How to buy a house even if you have bad credit
The decision to purchase a house is an important life choice that most us will make at some point in our lives. Unfortunately for a lot of folks this life long dream won’t come easy. Life circumstances such as student loans, credit card debt, and even the occasional missed payment can substantially lower credit score, significantly reducing chances of securing a mortgage loan. Although, purchasing a home with low or bad credit won’t be easy, all hope is not lost. We have compiled tips below on how to buy a house even if you have bad credit.
- Evaluate Your Situation. If you have bad credit, work to fix it. Thoroughly check your credit report from all 3 major credit bureaus. Even if you don’t have delinquent accounts, there could still be something you’re unaware of that’s hurting your credit score. If there are derogatory marks on your credit report based on information that is false you can dispute it. Credit agencies are required by law to investigate your complaint within 30 days. If successful, removing them can substantially boost your credit score.
- If you have low credit score then it will be necessary for you to have a bigger down payment. When you make a large down payment this shows lenders that you are able to handle the loan despite your low credit score. Be prepared to put down at least 20% of the cost of the house. Keep in mind you will have closing costs as well.
- Research federal mortgage loans. Work with lenders that specialize in The Federal Housing Administration and the Veteran’s Administration loans. They offer low down payments and do not require a large down payment. You may be able to get approved even with a credit score as low as 580 as long as you make a down payment of at least 3.5%. Work with a realtor that will help you understand both advantages and disadvantages of an FHA loan.
- Another great way of buying a property with low credit score is by getting a loan from someone you may already know. Getting a loan through private moneylenders can be easier than any of the steps on this list.
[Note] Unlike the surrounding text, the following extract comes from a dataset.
0.8014], ["Zr", 0.8933, 0.0372, 0.6514], ["O", 0.2266, 0.607, 0.6783], ["O", 0.8099, 0.9023, 0.7953], ["O", 0.0363, 0.6291, 0.9119], ["O", 0.6112, 0.948, 0.7601], ["O", 0.9207, 0.0227, 0.8461], ["O", 0.0383, 0.0405, 0.6234], ["Zr", 0.9734, 0.9126, 0.7172], ["O", 0.7813, 0.1423, 0.9594], ["N", 0.598, 0.1121, 0.9101], ["Zr", 0.7462, 0.3452, 0.7023], ["Sr", 0.9412, 0.6524, 0.8675], ["Zr", 0.7946, 0.8668, 0.8727], ["N", 0.6282, 0.2899, 0.6278], ["O", 0.4556, 0.9089, 0.7132], ["Zr", 0.8718, 0.6197, 0.7524], ["O", 0.4255, 0.9734, 0.8536], ["O", 0.648, 0.8273, 0.963], ["O", 0.4743, 0.3939, 0.7264], ["O", 0.6063, 0.8659, 0.863], ["N", 0.6069, 0.279, 0.8597], ["Zr", 0.5046, 0.3266, 0.6514], ["N", 0.7313, 0.8348, 0.6286], ["O", 0.9834, 0.4706, 0.9624], ["N", 0.6805, 0.5989, 0.764], ["O", 0.6121, 0.9998, 0.8134], ["N", 0.5979, 0.2467, 0.7967], ["Zr", 0.5154, 0.0427, 0.7777], ["N", 0.9657, 0.4549, 0.7096], ["Zr", 0.5378, 0.3454, 0.764], ["O", 0.7426, 0.9145, 0.9132], ["N", 0.4142, 0.1186, 0.7499], ["O", 0.7439, 0.4011, 0.7459], ["O", 0.6089, 0.6298, 0.8952], ["Zr", 0.4456, 0.6754, 0.8871], ["O", 0.767, 0.1866, 0.727], ["Zr", 0.7157, 0.7323, 0.935], ["O", 0.32, 0.4914, 0.9089], ["Zr", 0.2348, 0.7305, 0.6463], ["Sr", 0.0836, 0.4107, 0.8503], ["Zr", 0.128, 0.2405, 0.7778], ["N", 0.8529, 0.6906, 0.7151], ["N", 0.3252, 0.867, 0.7944], ["O", 0.2039, 0.3625, 0.9616], ["Zr", 0.3666, 0.0264, 0.7058], ["N", 0.011, 0.7959, 0.7796], ["N", 0.8573, 0.7132, 0.958], ["Zr", 0.5524, 0.4229, 0.8793], ["Zr", 0.4039, 0.0987, 0.9289], ["O", 0.3285, 0.1761, 0.6261], ["O", 0.5005, 0.7042, 0.8012], ["Zr", 0.5441, 0.6879, 0.6442], ["N", 0.9967, 0.9534, 0.6761], ["N", 0.5206, 0.5017, 0.6302], ["O", 0.4254, 0.4043, 0.8478], ["O", 0.8187, 0.3144, 0.666], ["Zr", 0.363, 0.3799, 0.9381], ["Zr", 0.6175, 0.0898, 0.8685], ["Sr", 0.2083, 0.6043, 0.9413], ["Zr", 0.6178, 0.5915, 0.7173], ["N", 0.1063, 0.0989, 0.7435], ["N", 0.3342, 0.6327, 0.8494], ["O", 0.5277, 0.5317, 0.959], ["O", 0.1491, 0.8467, 0.6248], ["O", 0.8199, 0.1423, 0.6248], ["N", 0.145, 0.0817, 0.8015], ["Zr", 0.9748, 0.8955, 0.8153], ["Zr", 0.6673, 0.984, 0.717], ["O", 0.8119, 0.7456, 0.8451], ["O", 0.0466, 0.2489, 0.6686], ["N", 0.0488, 0.553, 0.6338], ["N", 0.9333, 0.2204, 0.7841], ["O", 0.0238, 0.5569, 0.768], ["O", 0.1641, 0.8982, 0.7256], ["Zr", 0.1975, 0.0014, 0.764], ["O", 0.2197, 0.9637, 0.9157], ["O", 0.321, 0.1623, 0.6801], ["O", 0.4774, 0.0065, 0.9611], ["O", 0.5621, 0.162, 0.6845], ["Sr", 0.8136, 0.3598, 0.9293], ["N", 0.8124, 0.2162, 0.8459], ["Zr", 0.0281, 0.4216, 0.6694], ["O", 0.1655, 0.7974, 0.9631], ["Sr", 0.2252, 0.2848, 0.7069], ["O", 0.9681, 0.5264, 0.8267], ["O", 0.4867, 0.9742, 0.6273], ["O", 0.7228, 0.0154, 0.6754], ["Sr", 0.3625, 0.1446, 0.8322], ["O", 0.7813, 0.8939, 0.7302], ["Zr", 0.6455, 0.7735, 0.7687], ["Zr", 0.9499, 0.3613, 0.7487], ["O", 0.2542, 0.894, 0.6728], ["O", 0.8918, 0.7996, 0.9035], ["Zr", 0.3916, 0.503, 0.8159], ["O", 0.1441, 0.3855, 0.7453], ["N", 0.448, 0.2926, 0.9106], ["O", 0.3498, 0.1958, 0.9611], ["O", 0.3906, 0.3648, 0.7868], ["Sr", 0.274, 0.6628, 0.7277], ["Zr", 0.6508, 0.1309, 0.6476], ["Zr", 0.6254, 0.9797, 0.9367], ["O", 0.658, 0.4548, 0.6829], ["Sr", 0.8449, 0.6713, 0.66], ["O", 0.3693, 0.6841, 0.6256], ["Zr", 0.4356, 0.8248, 0.8284], ["Zr", 0.8211, 0.0806, 0.8143], ["N", 0.7327, 0.4117, 0.871], ["Zr", 0.0421, 0.7886, 0.9311], ["O", 0.193, 0.4011, 0.81], ["O", 0.44, 0.7887, 0.9178], ["O", 0.5974, 0.6832, 0.6825], ["O", 0.5056, 0.6755, 0.7366]]}, "structure_after_r2scan": {"lattice_angstrom": [[9.567, 5.524, 0.0], [-9.567, 5.524, 0.0], [0.0, 0.0, 47.747]], "sites_fractional": [["Ga", 0.0063, 0.5073, 0.5947], ["Ga", 0.1659, 0.8347, 0.5863], ["Ga", 0.002, 0.0029, 0.5865], ["Ga", 0.1672, 0.3328, 0.5814], ["Ga", 0.3411, 0.6699, 0.5868], ["Ga", 0.336, 0.1664, 0.5878], ["Ga", 0.5024, 0.493, 0.5905], ["Ga", 0.6796, 0.8359, 0.5897], ["Ga", 0.4982, 0.9942, 0.5883], ["Ga", 0.6604, 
0.1667, 0.5025], ["C", 0.1667, 0.6667, 0.4883], ["C", 0.3333, 0.0, 0.4883], ["C", 0.1667, 0.1667, 0.4883], ["C", 0.3333, 0.5, 0.4883], ["C", 0.5, 0.8333, 0.4883], ["C", 0.5, 0.3333, 0.4883], ["C", 0.6667, 0.6667, 0.4883], ["C", 0.8333, 0.0, 0.4883], ["C", 0.6667, 0.1667, 0.4883], ["C", 0.8333, 0.5, 0.4883], ["C", 0.0, 0.8333, 0.4883], ["C", 0.0, 0.3333, 0.4883], ["Si", 0.1667, 0.6667, 0.4459], ["Si", 0.3333, 0.0, 0.4459], ["Si", 0.1667, 0.1667, 0.4459], ["Si", 0.3333, 0.5, 0.4459], ["Si", 0.5, 0.8333, 0.4459], ["Si", 0.5, 0.3333, 0.4459], ["Si", 0.6667, 0.6667, 0.4459], ["Si", 0.8333, 0.0, 0.4459], ["Si", 0.6667, 0.1667, 0.4459], ["Si", 0.8333, 0.5, 0.4459], ["Si", 0.0, 0.8333, 0.4459], ["Si", 0.0, 0.3333, 0.4459], ["C", 1.0, 0.5, 0.4319], ["C", 0.1667, 0.8333, 0.4319], ["C", 0.0, 0.0, 0.4319], ["C", 0.1667, 0.3333, 0.4319], ["C", 0.3333, 0.6667, 0.4319], ["C", 0.3333, 0.1667, 0.4319], ["C", 0.5, 0.5, 0.4319], ["C", 0.6667, 0.8333, 0.4319], ["C", 0.5, 1.0, 0.4319], ["C", 0.6667, 0.3333, 0.4319], ["C", 0.8333, 0.6667, 0.4319], ["C", 0.8333, 0.1667, 0.4319], ["Si", 1.0, 0.5, 0.3894], ["Si", 0.1667, 0.8333, 0.3894], ["Si", 0.0, 0.0, 0.3894], ["Si", 0.1667, 0.3333, 0.3894], ["Si", 0.3333, 0.6667, 0.3894], ["Si", 0.3333, 0.1667, 0.3894], ["Si", 0.5, 0.5, 0.3894], ["Si", 0.6667, 0.8333, 0.3894], ["Si", 0.5, 1.0, 0.3894], ["Si", 0.6667, 0.3333, 0.3894], ["Si", 0.8333, 0.6667, 0.3894], ["Si", 0.8333, 0.1667, 0.3894], ["C", 0.1667, 0.6667, 0.3752], ["C", 0.3333, 0.0, 0.3752], ["C", 0.1667, 0.1667, 0.3752], ["C", 0.3333, 0.5, 0.3752], ["C", 0.5, 0.8333, 0.3752], ["C", 0.5, 0.3333, 0.3752], ["C", 0.6667, 0.6667, 0.3752], ["C", 0.8333, 0.0, 0.3752], ["C", 0.6667, 0.1667, 0.3752], ["C", 0.8333, 0.5, 0.3752], ["C", 0.0, 0.8333, 0.3752], ["C", 0.0, 0.3333, 0.3752], ["H", 0.1667, 0.6667, 0.3512], ["H", 0.3333, 0.0, 0.3512], ["H", 0.1667, 0.1667, 0.3512], ["H", 0.3333, 0.5, 0.3512], ["H", 0.5, 0.8333, 0.3512], ["H", 0.5, 0.3333, 0.3512], ["H", 0.6667, 0.6667, 0.3512], ["H", 0.8333, 0.0, 0.3512], ["H", 0.6667, 0.1667, 0.3512], ["H", 0.8333, 0.5, 0.3512], ["H", 0.0, 0.8333, 0.3512], ["H", 0.0, 0.3333, 0.3512], ["Si", 0.0, 0.497, 0.0003], ["Si", 0.1679, 0.8295, 0.9998], ["Si", 0.0074, 0.9996, 0.0002], ["Si", 0.1696, 0.3256, 0.9975], ["Si", 0.3347, 0.6633, 0.9999], ["Si", 0.3383, 0.169, 0.0021], ["Si", 0.5012, 0.503, 0.9991], ["Si", 0.6698, 0.8335, 0.9988], ["Si", 0.4992, 0.0008, 0.9993], ["Si", 0.6688, 0.333, 0.0015], ["Si", 0.8381, 0.6707, 0.9997], ["Si", 0.8339, 0.166, 0.0006], ["C", 0.1684, 0.6635, 0.0138], ["C", 0.3335, 0.9983, 0.014], ["C", 0.1691, 0.1649, 0.0149], ["C", 0.3321, 0.4959, 0.0134], ["C", 0.5025, 0.8336, 0.0127], ["C", 0.5042, 0.3375, 0.0142], ["C", 0.6695, 0.668, 0.0134], ["C", 0.8369, 0.9993, 0.0127], ["C", 0.6668, 0.1644, 0.0147], ["C", 0.8359, 0.5022, 0.0141], ["C", 0.0037, 0.8334, 0.0145], ["C", 0.0038, 0.3315, 0.013], ["Si", 0.1668, 0.6657, 0.0564], ["Si", 0.3329, 0.9992, 0.0565], ["Si", 0.1667, 0.1664, 0.0568], ["Si", 0.3324, 0.4985, 0.056], ["Si", 0.5007, 0.8335, 0.0559], ["Si", 0.5009, 0.3348, 0.0566], ["Si", 0.667, 0.6668, 0.0561], ["Si", 0.8337, 0.9995, 0.0561], ["Si", 0.6663, 0.1657, 0.0567], ["Si", 0.8338, 0.5009, 0.0565], ["Si", 0.0008, 0.8335, 0.0566], ["Si", 0.0014, 0.3333, 0.056], ["C", 0.1667, 0.5, 0.0706], ["C", 0.3333, 0.8333, 0.0706], ["C", 0.1667, 1.0, 0.0706], ["C", 0.3333, 0.3333, 0.0706], ["C", 0.5, 0.6667, 0.0706], ["C", 0.5, 0.1667, 0.0706], ["C", 0.6667, 0.5, 0.0706], ["C", 0.8333, 0.8333, 0.0706], ["C", 0.6667, 1.0, 0.0706], ["C", 0.8333, 0.3333, 0.0706], ["C", 0.0, 0.6667, 0.0706], ["C", 0.0, 0.1667, 0.0706], ["Si", 0.1667, 0.5, 0.1131], ["Si", 0.3333, 0.8333, 0.1131], ["Si", 0.1667, 1.0, 0.1131], ["Si", 0.3333, 0.3333, 0.1131], ["Si", 0.5, 0.6667, 0.1131], ["Si", 0.5, 0.1667, 0.1131], ["Si", 0.6667, 0.5, 0.1131], ["Si", 0.8333, 0.8333, 0.1131], ["Si", 0.6667, 1.0, 0.1131], ["Si", 0.8333, 0.3333, 0.1131], ["Si", 0.0, 0.6667, 0.1131], ["Si", 0.0, 0.1667, 0.1131], ["C", 0.1667, 0.6667, 0.1273], ["C", 0.3333, 0.0, 0.1273], ["C", 0.1667, 0.1667, 0.1273], ["C", 0.3333, 0.5, 0.1273], ["C", 0.5, 0.8333, 0.1273], ["C", 0.5, 0.3333, 0.1273], ["C", 0.6667, 0.6667, 0.1273], ["C", 0.8333, 0.0, 0.1273], ["C", 0.6667, 0.1667, 0.1273], ["C", 0.8333, 0.5, 0.1273], ["C", 0.0, 0.8333, 0.1273], ["C", 0.0, 0.3333, 0.1273], ["Si", 0.1667, 0.6667, 0.1697], ["Si", 0.3333, 0.0, 0.1697], ["Si", 0.1667, 0.1667, 0.1697], ["Si", 0.3333, 0.5, 0.1697], ["Si", 0.5, 0.8333, 0.1697], ["Si", 0.5, 0.3333, 0.1697], ["Si", 0.6667, 0.6667, 0.1697], ["Si", 0.8333, 0.0, 0.1697], ["Si", 0.6667, 0.1667, 0.1697], ["Si", 0.8333, 0.5, 0.1697], ["Si", 0.0, 0.8333, 0.1697], ["Si", 0.0, 0.3333, 0.1697], ["C", 1.0, 0.5, 0.1837], ["C", 0.1667, 0.8333, 0.1837], ["C", 0.0, 0.0, 0.1837], ["C", 0.1667, 0.3333, 0.1837], ["C", 0.3333, 0.6667, 0.1837], ["C", 0.3333, 0.1667, 0.1837], ["C", 0.5, 0.5, 0.1837], ["C", 0.6667, 0.8333, 0.1837], ["C", 0.5, 1.0, 0.1837], ["C", 0.6667, 0.3333, 0.1837], ["C", 0.8333, 0.6667, 0.1837], ["C", 0.8333, 0.1667, 0.1837], ["Si", 1.0, 0.5, 0.2262], ["Si", 0.1667, 0.8333, 0.2262], ["Si", 0.0, 0.0, 0.2262], ["Si", 0.1667, 0.3333, 0.2262], ["Si", 0.3333, 0.6667, 0.2262], ["Si", 0.3333, 0.1667, 0.2262], ["Si", 0.5, 0.5, 0.2262], ["Si", 0.6667, 0.8333, 0.2262], ["Si", 0.5, 1.0, 0.2262], ["Si", 0.6667, 0.3333, 0.2262], ["Si", 0.8333, 0.6667, 0.2262], ["Si", 0.8333, 0.1667, 0.2262], ["C", 0.1667, 0.6667, 0.2404], ["C", 0.3333, 0.0, 0.2404], ["C", 0.1667, 0.1667, 0.2404], ["C", 0.3333, 0.5, 0.2404], ["C", 0.5, 0.8333, 0.2404], ["C", 0.5, 0.3333, 0.2404], ["C", 0.6667, 0.6667, 0.2404], ["C", 0.8333, 0.0, 0.2404], ["C", 0.6667, 0.1667, 0.2404], ["C", 0.8333, 0.5, 0.2404], ["C", 0.0, 0.8333, 0.2404], ["C", 0.0, 0.3333, 0.2404], ["H", 0.1667, 0.6667, 0.2645], ["H", 0.3333, 0.0, 0.2645], ["H", 0.1667, 0.1667, 0.2645], ["H", 0.3333, 0.5, 0.2645], ["H", 0.5, 0.8333, 0.2645], ["H", 0.5, 0.3333, 0.2645], ["H", 0.6667, 0.6667, 0.2645], ["H", 0.8333, 0.0, 0.2645], ["H", 0.6667, 0.1667, 0.2645], ["H", 0.8333, 0.5, 0.2645], ["H", 0.0, 0.8333, 0.2645], ["H", 0.0, 0.3333, 0.2645], ["O", 0.7037, 0.1583, 0.6964], ["O", 0.1589, 0.8067, 0.9633], ["Ta", 0.4851, 0.6639, 0.9351], ["Ta", 0.2136, 0.1617, 0.9351], ["Hf", 0.4974, 0.1259, 0.6855], ["Hf", 0.0515, 0.4514, 0.876], ["O", 0.5547, 0.3296, 0.7645], ["Hf", 0.4516, 0.8805, 0.7335], ["O", 0.9694, 0.4226, 0.8239], ["O", 0.8163, 0.4825, 0.9207], ["O", 0.8956, 0.9306, 0.7126], ["Hf", 0.7949, 0.0197, 0.6852], ["O", 0.642, 0.162, 0.9151], ["O", 0.788, 0.8951, 0.882], ["O", 0.599, 0.2004, 0.8178], ["O", 0.8396, 0.1783, 0.6505], ["O", 0.2249, 0.432, 0.8528], ["O", 0.7898, 0.9958, 0.8298], ["O", 0.5065, 0.3155, 0.7012], ["O", 0.1729, 0.2935, 0.961], ["Ta", 0.9591, 0.8352, 0.7374], ["O", 0.3454, 0.1855, 0.9659], ["O", 0.0731, 0.204, 0.811], ["O", 0.6167, 0.6082, 0.7041], ["O", 0.9412, 0.7561, 0.9071], ["O", 0.6123, 0.877, 0.7092], ["O", 0.347, 0.9083, 0.6992], ["O", 0.3062, 0.2861, 0.9029], ["O", 0.474, 0.8327, 0.9165], ["O", 0.3181, 0.1553, 0.6551], ["Hf", 0.6088, 0.5428, 0.7812], ["O", 0.3362, 0.6746, 0.6531], ["O", 0.0767, 0.5019, 0.7084], ["Hf", 0.8549, 0.8474, 0.9332], ["O", 0.8577, 0.6967, 0.9627], ["O", 0.8038, 0.6353, 0.6529], ["Hf", 0.2968, 0.7932, 0.7987], ["O", 0.6661, 0.7363, 0.8004], ["O", 0.1772, 0.3337, 0.6521], ["O", 0.5022, 0.0971, 0.7354], ["O", 0.1244, 0.41, 0.773], ["O", 0.9365, 0.2215, 0.8606], ["O", 0.5458, 0.6456, 0.8594], ["Hf", 0.151, 0.1818, 0.6818], ["O", 0.9886, 0.0222, 0.6546], ["Ta", 0.4514, 0.9972, 0.9198], ["O", 0.0534, 0.7612, 0.7147], ["O", 0.2936, 0.2225, 0.8457], ["O", 0.4862, 0.0047, 0.9627], ["O", 0.4399, 0.0279, 0.8756], ["O", 0.1552, 0.8136, 0.652], ["O", 0.7948, 0.6834, 0.7533], ["O", 0.2836, 0.0259, 0.9215], ["O", 0.4665, 0.4593, 0.8179], ["O", 0.0884, 0.7219, 0.8114], ["Hf", 0.5086, 0.685, 0.6803], ["O", 0.9845, 0.4894, 0.963], ["O", 0.7621, 0.5013, 0.7998], ["Ta", 0.5959, 0.1743, 0.7754], ["O", 0.3049, 0.0131, 0.8156], ["O", 0.136, 0.6254, 0.9015], ["Hf", 0.0297, 0.6598, 0.934], ["O", 0.324, 0.6397, 0.8117], ["Ta", 0.8017, 0.3002, 0.9376], ["Hf", 0.3675, 0.2837, 0.7371], ["O", 0.6658, 0.6682, 0.9157], ["Hf", 0.4537, 0.1741, 0.8491], ["Ta", 0.6718, 0.493, 0.6816], ["O", 0.2729, 0.2234, 0.78], ["O", 0.5056, 0.0143, 0.6509], ["Hf", 0.8932, 0.2076, 0.8135], ["O", 0.5598, 0.3887, 0.8717], ["O", 0.4979, 0.5264, 0.9626], ["Hf", 0.7507, 0.5678, 0.8902], ["O", 0.028, 0.0638, 0.9083], ["O", 0.8141, 0.6805, 0.847], ["O", 0.0561, 0.9396, 0.7749], ["O", 0.381, 0.5392, 0.9038], ["O", 0.6681, 0.8438, 0.653], ["O", 0.0192, 0.9981, 0.9625], ["O", 0.6771, 0.326, 0.9654], ["Ta", 0.7097, 0.7829, 0.8402], ["O", 0.5077, 0.5189, 0.6527], ["Ta", 0.9146, 0.5711, 0.8254], ["Ta", 0.1623, 0.0684, 0.8067], ["O", 0.4927, 0.9573, 0.7803], ["Hf", 0.2236, 0.5022, 0.7361], ["Ta", 0.9559, 0.0575, 0.8692], ["O", 0.9752, 0.204, 0.699], ["Ta", 0.392, 0.4304, 0.8691], ["O", 0.2677, 0.3681, 0.7118], ["O", 0.0286, 0.9756, 0.8417], ["O", 0.8948, 0.5123, 0.8669], ["O", 0.6497, 0.325, 0.6529], ["O", 0.783, 0.2082, 0.7749], ["O", 0.3455, 0.6611, 0.963], ["Hf", 0.2687, 0.4256, 0.804], ["O", 0.2719, 0.7252, 0.757], ["O", 0.0043, 0.5031, 0.6527], ["O", 0.958, 0.3344, 0.911], ["O", 0.8293, 0.1744, 0.9637], ["Hf", 0.1759, 0.7101, 0.6856], ["O", 0.3573, 0.6771, 0.7094], ["O", 0.4113, 0.4958, 0.7611], ["Hf", 0.8987, 0.346, 0.685], ["O", 0.221, 0.1065, 0.7172], ["O", 0.8053, 0.4624, 0.7016], ["O", 0.677, 0.8294, 0.9606]]}, "definitions": "The barrier for holes is the channel's valence edge less the insulator's, and that for electrons is the insulator's conduction edge less the channel's. By our own rule, the glass's valence edge passes over one filled level for every 20 anions, which in oxides usually puts it 0.2 to 0.7 eV under the highest, and with nitrogen can put it further. Its conduction edge passes over up to as many empty levels that are spread over fewer than ten atoms.", "run_times": ["r²SCAN and HSE06 on the channel's crystal (8 atoms): 8 s on 16 vCPUs (Intel Xeon).", "melt, quench and vibrations of the glass with PET-MAD, 6 runs (96 atoms): 2,324 to 2,488 s each on 4 vCPUs (AMD EPYC).", "r²SCAN relaxation of the glass in the DFT code, 6 runs (96 atoms): 133 to 468 s each on 16 vCPUs (AMD EPYC, Intel Xeon).", "levels of the glass in the DFT code, once with HSE06 and twice with dielectric-dependent PBE0, 6 runs (96 atoms): 323 to 641 s each on 16 vCPUs (AMD EPYC, Intel Xeon).", "melt and quench of the insulator on the channel with PET-MAD, 10 runs (276 atoms): 741 to 1,582 s each on 16 vCPUs (AMD EPYC, Intel Xeon).", "r²SCAN relaxation of the stack in the DFT code, 10 runs (372 atoms): 220 to 579 s each on 16 vCPUs (AMD EPYC, Intel Xeon)."]}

This individual can be a family member, or a friend you might know that is willing to lend you the money to purchase this property and in return you would pay for the home with a loan based on the terms accepted by both parties.
- Work with a landlord that may offer you to lease the property with an option to buy. In a lease-option, the landlord and tenant make an agreement that at the end of a specified period, the tenant has the option to now purchase the property.
- Seller financing allows the buyer to make direct payments to the seller until the property is paid off. In a seller-financing situation, the seller lends the buyer the money for the purchase under a contracted interest rate, repayment schedule and consequences of default.
- Another possible option for purchasing a house with low credit score is by assuming an existing mortgage. By assuming an existing mortgage, the buyer takes on the rate, repayment period, current principal balance and other terms of the seller’s existing mortgage instead of obtaining a brand-new mortgage.